I do not know the age of the sales representative in question. I’m guessing about 30. Hmm. Old enough perhaps to have heard from Mom, Dad — or perhaps Grandma and Grandpa about the “good old days” when bands such as The Beatles were making music that transcends generations.

That’s OK. I’ll give my colleague a pass. But as I’ve noted many times, he and his band mates — John, George and Paul — helped raise me.

If only it didn’t make me feel so old.

It wasn’t a ‘Shawshank’ escape

I keep reading references to that New York prison escape that compare it to the film “Shawshank Redemption.”

And then I keep wondering: Where does that comparison come from?

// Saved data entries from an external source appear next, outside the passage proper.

Simulation summary

formula, space group, method, result
hexagonal Y₃PtGa₅, "P6̄2m, no. 189", r2SCAN, nearest-neighbour Ga–Ga distance 2.70 Å; nearest-neighbour Pt–Ga distance 2.70 Å; nearest-neighbour Y–Pt distance 2.89 Å
La2MgAs2, P4/mbm, r2SCAN+rVV10, nearest-neighbour La–As distance 2.96 Å; nearest-neighbour Mg–As distance 2.98 Å
cubic AgSe₂, "Pa3̄, no. 205", r2SCAN, nearest-neighbour Se–Se distance 2.31 Å; nearest-neighbour Ag–Se distance 2.76 Å
tetragonal La₂Sc₂BiSb, "I4mm, no. 107", r2SCAN+rVV10, nearest-neighbour Sc–Sb distance 3.06 Å; nearest-neighbour Sc–Bi distance 3.13 Å; nearest-neighbour La–Sb distance 3.32 Å; nearest-neighbour La–Bi distance 3.33 Å
monoclinic Tl₆I₅Cl, "C2/m, no. 12", r2SCAN+rVV10, nearest-neighbour Tl–Cl distance 3.20 Å; nearest-neighbour Tl–I distance 3.43 Å
tetragonal Sc₄Ir₃Ga, "P4/mmm, no. 123", r2SCAN, nearest-neighbour Sc–Ir distance 2.79 Å; nearest-neighbour Sc–Ga distance 2.82 Å
monoclinic Sc₆AgIn₃, "P2₁/m, no. 11", r2SCAN, nearest-neighbour Sc–Ag distance 2.77 Å; nearest-neighbour Sc–In distance 2.96 Å; nearest-neighbour Sc–Sc distance 3.11 Å
orthorhombic MnCu₅Al₆, "Immm, no. 71", r2SCAN, nearest-neighbour Cu–Al distance 2.54 Å; nearest-neighbour Mn–Al distance 2.56 Å
cubic Sc₄PtAl, "F4̄3m, no. 216", r2SCAN, nearest-neighbour Sc–Pt distance 2.66 Å; nearest-neighbour Al–Al distance 2.91 Å; nearest-neighbour Sc–Al distance 3.04 Å
triclinic CsZnVP₆O₁₈, "P1, no. 1", r2SCAN+U, nearest-neighbour P–O distance 1.48 Å; nearest-neighbour V–O distance 2.00 Å; nearest-neighbour Zn–O distance 2.04 Å; nearest-neighbour Cs–O distance 3.08 Å
triclinic C₁₅H₁₃FN₂O₃, "P1̄, no. 2", r2SCAN+rVV10, nearest-neighbour H–O distance 0.98 Å; nearest-neighbour H–N distance 1.02 Å; nearest-neighbour C–H distance 1.08 Å; nearest-neighbour C–O distance 1.24 Å; nearest-neighbour C–F distance 1.35 Å; nearest-neighbour C–C distance 1.38 Å
Cs2U3RuO12, R-3m, r2SCAN, nearest-neighbour Ru–O distance 1.97 Å; nearest-neighbour U–O distance 2.01 Å; nearest-neighbour Cs–O distance 3.35 Å
rhombohedral Li₃Y₃NpTe₈, "R3̄m, no. 166", r2SCAN+rVV10, nearest-neighbour Li–Te distance 3.03 Å; nearest-neighbour Np–Te distance 3.06 Å; nearest-neighbour Y–Te distance 3.07 Å
monoclinic Sr₂CdRhO₆, "P2₁/c, no. 14", r2SCAN, nearest-neighbour Rh–O distance 1.93 Å; nearest-neighbour Cd–O distance 2.23 Å; nearest-neighbour Sr–O distance 2.49 Å
tetragonal Mg₃ZrZn₄, "P4/mmm, no. 123", r2SCAN, nearest-neighbour Mg–Zn distance 2.81 Å; nearest-neighbour Zr–Zn distance 2.85 Å
triclinic Y₆CuBr₁₀, "P1̄, no. 2", r2SCAN+rVV10, nearest-neighbour Y–Cu distance 2.65 Å; nearest-neighbour Y–Br distance 2.80 Å
trigonal TaCrGaC, "P3̄m1, no. 164", r2SCAN, nearest-neighbour Cr–C distance 2.03 Å; nearest-neighbour Ta–C distance 2.17 Å; nearest-neighbour Cr–Ga distance 2.73 Å
monoclinic (VO)₂F₄·3H₂O, "C2/c, no. 15", r2SCAN+U+rVV10, nearest-neighbour O–H distance 0.98 Å; nearest-neighbour V–O distance 1.59 Å; nearest-neighbour H–F distance 1.72 Å; nearest-neighbour V–F distance 1.93 Å
monoclinic Cs₂KGaI₄, "P2/m, no. 10", r2SCAN+rVV10, nearest-neighbour Ga–I distance 3.38 Å; nearest-neighbour K–I distance 3.48 Å; nearest-neighbour Cs–I distance 3.75 Å
trigonal Ba₃Tm₂ReO₉, "P3̄m1, no. 164", r2SCAN, nearest-neighbour Re–O distance 1.92 Å; nearest-neighbour Tm–O distance 2.12 Å; nearest-neighbour Ba–O distance 2.88 Å
NbW4Mo5, P4/mmm, r2SCAN, nearest-neighbour W–Mo distance 2.73 Å; nearest-neighbour Nb–Mo distance 2.78 Å
monoclinic Sr₂AgNpO₆, "C2/m, no. 12", r2SCAN, nearest-neighbour Np–O distance 1.97 Å; nearest-neighbour Ag–O distance 2.14 Å; nearest-neighbour Sr–O distance 2.47 Å
orthorhombic V₂Ir₃Pt, "Cmmm, no. 65", r2SCAN, nearest-neighbour V–Ir distance 2.68 Å; nearest-neighbour Ir–Pt distance 2.69 Å
Mg2Cu2Ga, Immm, r2SCAN, nearest-neighbour Cu–Cu distance 2.42 Å; nearest-neighbour Cu–Ga distance 2.43 Å; nearest-neighbour Mg–Cu distance 2.73 Å
rhombohedral Dy₂Fe₁₇N₃, "R3̄m, no. 166", r2SCAN, nearest-neighbour Fe–N distance 1.88 Å; nearest-neighbour Fe–Fe distance 2.42 Å; nearest-neighbour Dy–N distance 2.51 Å
cubic CrFeRuGe, "F4̄3m, no. 216", r2SCAN, nearest-neighbour Cr–Fe distance 2.53 Å; nearest-neighbour Cr–Ru distance 2.53 Å; nearest-neighbour Fe–Ge distance 2.53 Å
hexagonal Au₂InSb, "P6̄m2, no. 187", r2SCAN, nearest-neighbour Au–Au distance 2.77 Å; nearest-neighbour Au–In distance 2.87 Å; nearest-neighbour Au–Sb distance 2.88 Å
monoclinic Ca₂CrVO₆, "P2₁/c, no. 14", r2SCAN+U, nearest-neighbour V–O distance 1.87 Å; nearest-neighbour Cr–O distance 1.96 Å; nearest-neighbour Ca–O distance 2.34 Å
cubic Ba₄TiNb₃O₁₂, "Im3̄m, no. 229", r2SCAN+U, nearest-neighbour Ti–O distance 2.03 Å; nearest-neighbour Nb–O distance 2.04 Å; nearest-neighbour Ba–O distance 2.88 Å
hexagonal RbMnBr₃, "P6₃/mmc, no. 194", r2SCAN+U+rVV10, nearest-neighbour Mn–Br distance 2.68 Å; nearest-neighbour Rb–Br distance 3.71 Å
Na3Y2(BO3)3, Amm2, r2SCAN, nearest-neighbour B–O distance 1.36 Å; nearest-neighbour Na–O distance 2.29 Å; nearest-neighbour Y–O distance 2.31 Å
orthorhombic RbPu₂Cl₇, "Cmmm, no. 65", r2SCAN+rVV10, nearest-neighbour Pu–Cl distance 2.70 Å; nearest-neighbour Rb–Cl distance 3.67 Å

http://news.yahoo.com/joyce-mitchell-arrested-dannemora-york-prison-escape-case-220005633–abc-news-topstories.html

Joyce Mitchell has been arrested and charged with helping murderers David Sweat and Richard Matt escape from the maximum-security prison in upstate New York. She is accused of providing hacksaw blades to the men, who then sawed through steel sewer pipes and wormed their way outside the walls.

Does that sound like “Shawshank” to you? It doesn’t to me.

In the film, Tim Robbins’s character, Andy Dufresne, is imprisoned wrongly for murder of his wife and the man with whom she was cheating.

He’s sent to prison in Maine and then for the next 19 years he chips his way out of his cell, using homemade carving tools.

Andy didn’t have any help. No one supplied blades. No one distracted prison guards.

Sweat and Matt will be caught. Searchers are narrowing the area where they’re looking, although I’m guessing the two men won’t give up without a fight.

Andy ended up on a beach in Mexico, refurbishing an old boat and lived happily ever after.